(Be)Longing (Volta à Terra)
First-time director João Pedro Plácido’s freshman effort, (Be)Longing, strives to capture the jarring juxtaposition that occurs when a lifestyle rooted in centuries-old traditions collides with the realities of youth’s modern-day expectations. The subject of this documentary is 21-year-old Daniel, a farmer with a ninth-grade education living in the rural Portuguese countryside who prides himself on working the land and lacks the desire for urban living held by most others of his generation.
The action is centered in the tiny farming village of Uz, a tight-knit and insular community. Daily life revolves around an ongoing series of tasks that range from the rigorous (harvesting wheat, pushing a stalled tractor out of the mud) to the gruesome (slaughtering livestock). Daniel is one of a few bachelors in the village; while clearly capable in his farmhand duties, he endures regular teasing from his elders about everything from his “lazy” 7am wake-up time to his weak style of tilling soil. The world he inhabits is focused on the values of work and family and Daniel is satisfied with this.

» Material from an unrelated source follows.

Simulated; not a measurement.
{"formula": "(H3O)BePO4", "space_group": "Pna2_1", "property": "spin–orbit splittings at the band edges", "method": {"name": "r²SCAN with spin–orbit coupling", "program": "dft", "known_error": "In our tests on 11 semiconductors with no atom heavier than tellurium, r²SCAN's split-off energies were typically 5% under the measured ones (in Carrier and Wei, arXiv:cond-mat/0403409), while its gaps are usually too narrow, and its spin splittings have had only one test against measurement (Sakano et al., arXiv:1205.3005)."}, "notes": ["The bands, and so the gap, were made self-consistent with spin–orbit coupling, with no atom moved.", "The remaining notes are on the crystal's structure and ground state.", "The gap in r²SCAN is typically 20 to 30% too narrow, by our tests."], "structure": {"cell": {"a": 8.228, "b": 8.583, "c": 4.915}, "sites": [["Be", "4a", 0.1719, 0.108, 0], ["H", "4a", 0.0479, 0.307, 0.3387], ["H", "4a", 0.0902, 0.6388, 0.0808], ["H", "4a", 0.1159, 0.3922, 0.6167], ["P", "4a", 0.1983, 0.9335, 0.5091], ["O", "4a", 0.0186, 0.9089, 0.5183], ["O", "4a", 0.0226, 0.3213, 0.5331], ["O", "4a", 0.208, 0.2863, 0.0892], ["O", "4a", 0.2431, 0.4835, 0.7201], ["O", "4a", 0.2477, 0.5657, 0.2049]], "relaxed_in": "r²SCAN", "starting_structure": "a calculated one from the Open Quantum Materials Database"}, "values": {"r²SCAN_gap_without_the_coupling_eV": 6.27, "r²SCAN_gap_with_the_coupling_eV": 6.27, "valence_top_at": "Γ", "conduction_bottom_at": "Γ", "valence_spin_splitting_meV": 0, "valence_spin_splitting_coefficient_α_eV_Å": "under 0.05", "conduction_spin_splitting_meV": 0, "conduction_spin_splitting_coefficient_α_eV_Å": "under 0.05"}, "ground_state": {"method": "r²SCAN", "program": "dft", "energy_above_hull_meV_per_atom": 12, "magnetic_order": "none"}, "notes_on_the_results": {"notes": ["Without the coupling, neither edge is a threefold level that lies clear of the other bands, so no split-off energy is given.", "Spins at the valence edge: the band's two branches lie within 1 meV of each other. Near Γ they have no splitting that is linear in k, or one with a coefficient under 0.05 eV Å. The fit gives about 0.010, which is too small to be resolved here.", "Spins at the conduction edge: the band's two branches lie within 1 meV of each other. Near Γ they have no splitting that is linear in k, or one with a coefficient under 0.05 eV Å."]}, "run_times": {"this_property": ["r²SCAN+SOC single point with band energies (40 atoms, 24 k-points, with a search for the band edges over many further k-points): 54 s on 16 vCPUs (AMD EPYC)."]}}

While this study is interesting enough, it is not sufficiently engaging for a full 78 minutes. The most intriguing part of the film is the peek into the dating norms of this society. At the village festival, Daniel encounters a very attractive former classmate, who lives in a neighboring town, and becomes smitten. While their chaste exchange is undoubtedly charming, it is not entirely lacking in contemporary courtship rituals (as it turns out, even twenty-something Portuguese farmers have cell phones). Their connection emphasises the stark contrast between young adults who crave to seek the perceived spoils of technology-centric urban life and those who consciously choose to pursue an existence strongly rooted in times gone past.

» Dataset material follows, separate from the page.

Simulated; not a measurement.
{"formula": "Ag7Ga3", "space_group": "C2/m", "property": "plasma frequency and Fermi velocity", "method": {"name": "r²SCAN", "program": "The DFT code and BoltzTraP2 26.3.1", "known_error": "In our tests on 28 metals, its plasma frequencies missed the measured ones by 13% in the median and were mostly too high, most of all in the magnets Fe and FeSn, at 1.7 and 2.6 times the measured."}, "notes": ["BoltzTraP2 interpolated the bands from 7352 irreducible k-points. The sums over the Fermi surface are at 300 K, without spin–orbit coupling. The plasma frequency is Drude's, unscreened. All electrons are taken to have one mean free path λ, which isn't calculated. Correlations that make electrons heavier are left out."], "structure": {"cell": {"a": 14.629, "b": 4.119, "c": 5.74, "beta": 102.33}, "sites": [["Ag", "2a", 0, 0, 0], ["Ag", "4i", 0.2029, 0, 0.6094], ["Ag", "4i", 0.3931, 0, 0.1823], ["Ag", "4i", 0.4061, 0, 0.6882], ["Ga", "2c", 0, 0, 0.5], ["Ga", "4i", 0.1984, 0, 0.1116]], "relaxed_in": "r²SCAN", "starting_structure": "a calculated one from the Alexandria database"}, "values": {"plasma_frequency_eV": 6.92, "rms_fermi_velocity_1e5_m_per_s": 10.1, "resistivity_times_mean_free_path_1e-16_ohm_m2": 11.0, "lowest_plasma_frequency_eV": 6.14, "highest_plasma_frequency_eV": 7.32, "resistivity_times_mean_free_path_along_best_axis_1e-16_ohm_m2": 9.84, "resistivity_times_mean_free_path_along_worst_axis_1e-16_ohm_m2": 13.4}, "ground_state": {"method": "r²SCAN", "program": "dft", "energy_above_hull_meV_per_atom": 40, "magnetic_order": "none"}, "notes_on_the_results": {"notes": ["The plasma frequency is 7.32 eV at 2° from c, 7.24 along b and 6.14 at 2° from the normal to the bc plane, with a root mean square of 6.92. On their own k-mesh, these sums have 0.30 states per eV and atom at the Fermi level.", "The resistivity times λ is 9.84 × 10⁻¹⁶ Ω m² at 2° from c, 10.4 along b and 13.4 at 2° from the normal to the bc plane, with a harmonic mean of 11.0."]}, "run_times": {"this_property": ["r²SCAN single point with band energies, 18 runs (10 atoms, 280 k-points): from 11 s (bands at 128 k-points) to 28 s (bands at 910 k-points) on 16 vCPUs (AMD EPYC), summing to 6.5 min.", "BoltzTraP2, band interpolation and Boltzmann transport, 4 runs (10 atoms, 5 bands): from 12 s (128 irreducible k-points) to 56 s (2,731 irreducible k-points) on 4 vCPUs (AMD EPYC), summing to 1.7 min.", "BoltzTraP2, band interpolation and Boltzmann transport (10 atoms, 5 bands, 7,352 irreducible k-points): 4.0 min on 32 vCPUs (AMD EPYC).", "Together these used 4.0 vCPU-hours."]}}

In addition to directing, Plácido is also credited as cinematographer. There are distinct moments of true beauty: the seasonal changes to the landscape, from lush to gloomy to snow-covered picturesque, are skillfully captured with care. If the overall narrative had only reflected a similar approach to provide a more insightful exploration of these individuals’ lives, it’s likely that it would have resulted in a more compelling feature.
(Be)Longing does not have a UK release date yet.